Could it be that women, like ethnic minorities, are considered under-privileged in some way, and need that “little push” to come to the limelight?
Don’t get me wrong. I am delighted that lady writers are being given the opportunity of winning a prestigious literary award that could help boost the sales of their books, but unlike in sport, where there is an obvious difference in physical strength between males and females, I struggle to accept the idea that women need to be placed in a category of their own.
A little help from your friends
Awards and traineeship schemes for ethnic minority journalism graduates are excellent initiatives, without which someone like Roxy may never have got her foot in the door. At least not so fast. It gives them that little edge over the others, who may not have to fight so hard against discrimination to get that first job.
Roxy’s story made me suddenly wonder if any of my job application rejections in the past was in any way influenced by my being of Japanese origin, even though a candidate’s racial discrimination is officially illegal.
I recall now that when I changed my family name to Elliott, after my marriage, I felt much more confident introducing myself by name to people I was interviewing.
I realised, in shock, that I had sub-consciously imagined people would never believe someone with a foreign name could write a story in decent English, let alone for a newspaper.
As with appearance, people make judgements based on your name. If you have a double-barrelled name, that is an indication of a privileged status. If you are a Smith, you are nondescript. A Rothchild means a free pass in life. A foreign name and people are immediately suspicious as they cannot pigeonhole you in a category they can easily understand and rate.
Roxy had a blank space on her application form under “education”, which provoked frawns and dirty looks. Now her CV will say “trainee at The Guardian”. “Features published in The Guardian.” Who will dare refuse her an opportunity? Good on her.
Pride can takes you places
Yet, just as I have my gripe against literary prizes for lady authors, I cannot help but dislike the thought that any minority group should need the “protection” of the state or of private companies when they are just as capable of great achievements as anyone else.
Maybe I am too proud.
Maybe because of my pride I do not feel comfortable being classed as ethnic minority because that feels a bit like second-class citizenship. I remember that as a child I worked twice as hard as any Brazilian kid at school just to prove that I might be “a Jap with slits for eyes”, as a bully at school once told me, but academically I could outshine them any day.
In fact, many ethnic minority children grow up to become grand figures in history exactly because they had their prides to defend and a point to prove. Hardship gives you chutzpah.
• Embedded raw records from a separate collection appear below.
Calculated properties

r2SCAN run on Ni₂CoCuIn₂ [P3m1], biaxially strained by +3% in the (0001) plane, cell otherwise fixed finished: density of states within about 0.2 eV of the Fermi level = 0.462 states/eV per atom, spin polarisation near the Fermi level = -10.31 %, largest spin moment on one atom = 1.557 μB
vdW-DF2 run on HfTiSSe₃ [Pm] finished: density of states within about 0.2 eV of the Fermi level = 0.107 states/eV per atom
MS2 run on HfTi₃WC₅ [R3m] finished: density of states within about 0.2 eV of the Fermi level = 0.219 states/eV per atom
r2SCAN run on V₇Ir [Im3̄m] finished: density of states within about 0.2 eV of the Fermi level = 1.178 states/eV per atom, shear modulus (Hill average) = 38.39 GPa, Young's modulus (Hill average) = 109.0 GPa, elastic constant C11 = 337.7 GPa, elastic constant C12 = 168.7 GPa, elastic constant C44 = 21.19 GPa
PBEsol run on hcp Ni finished: density of states within about 0.2 eV of the Fermi level = 1.995 states/eV per atom, spin polarisation near the Fermi level = -83.26 %, largest spin moment on one atom = 0.624 μB [expt.: Ni (Fm-3m): ordered moment 0.62 μB (for Ni, neutron scattering)]
HSE06 run on Ca₂Pt₂In [C2/c], under biaxial strain of +1.5% in the (100) plane finished: density of states within about 0.2 eV of the Fermi level = 0.283 states/eV per atom, energy relative to the unstrained cell = 3.469 meV/atom, mean in-plane stress, positive in tension = 1.593 GPa
MN12-L run on VCr2B4 [Immm] finished: density of states within about 0.2 eV of the Fermi level = 0.515 states/eV per atom
PBEsol run on PdTaF6 [Fm-3m] finished: density of states within about 0.2 eV of the Fermi level = 1.026 states/eV per atom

First-principles data

| Formula | Symmetry | System | Functional | Calculated band gap [eV] | experiment |
|---|---|---|---|---|---|
| CuGaGe | F-43m | - | vdW-DF3-opt2 | 0.00 | - |
| Cs2TeI4 | I4/mmm | - | r²SCAN | 1.78 | - |
| Sc2Se3 | Pnma | +4.5% (001) biaxial strain, out-of-plane dimension fixed | vdW-DF3-opt1 | 0.29 | unstrained Sc2Se3 (Fddd): band gap 2.13 eV |
| SrAu4In | F-43m | - | GGA-PBEsol | 0.00 | - |
| Hf2GeAs3 | P-4m2 | - | HSE | 0.00 | - |
| Zn2Ga3AlO8 | R-3m | - | DD-RSH-CAM | 6.48 | - |
| Ga2SSe2 | Cm | - | DD-RSH-CAM | 1.92 | - |
| Sr2La2O2S3 | C2/m | - | HSE | 3.24 | - |
| Zn2SiO4 | I-42m | +1% uniaxial strain along [001], other dimensions held | r²SCAN | 3.23 | unstrained Zn2SiO4 (willemite, R-3): band gap 5.4 eV |
| Be3ZnO4 | I-42m | - | GGA-PBEsol | 4.35 | - |
| V2MoSi | Ama2 | - | r²SCAN | 0.00 | - |
| Pb2CaAsBr2Cl | P4/mmm | - | LDA | 0.00 | - |
| Hf3TaN4 | P-6m2 | - | LDA (VWN) | 0.00 | - |
| SrSiO3 | Pm-3m | - | HSE | 4.76 | - |
| KNa2Hg3SbP | R3m | - | BEEF-vdW | 0.00 | - |
| MgSO4 | I-4 | +1% uniaxial strain along [001] | HSE | 7.40 | - |
| BaSrCd4Ag2Zn2 | Amm2 | - | HISS | 0.00 | - |
| Pt3Ni2 | C2/m | at the lattice parameters of Rh3Ni2 | r²SCAN | 0.00 | - |
| Al2AsP | P-4m2 | - | r2SCAN+D3(BJ) | 1.58 | - |
| NaSnGaF6 | P312 | - | HSE | 4.98 | - |
| Heusler FeCo2Sn | Fm-3m | - | HSE | 0.00 | - |
| In2GaP2As | Cm | at the lattice parameters of In2GaP2Sb | TASK | 0.98 | - |
| HfMoS3Te | P3m1 | on the lattice of TiMoS3Te | HISS | 0.00 | - |
| La2Ni2GeSi | P-6m2 | - | SG4 | 0.00 | - |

{"compound": "Cs₂MgSnH₆", "space_group": "#225", "method": "a calculation of effective masses (r2SCAN on HSE06's structure, without spin-orbit coupling)", "depth of the highest opposite-spin valence state below the valence band maximum [eV]": 0.00, "larger of mean m_e* and mean m_h* at the r²SCAN level [m₀]": 0.46}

Did you see where that little half-cast boy called Barack ended?
I will make a concession and accept that they –correction, we – we at times do need a little help from our friends. It may not be so bad after all to be granted special opportunities and schemes for being under-recognised and under-represented in a certain community.
What saddens me is that we live in a society where discrimination and social inequality are so rampant that, without the extra help, it is still difficult for some of us to jump off that travelling wagon onto the bandwagon of security and success, which should be our birthright.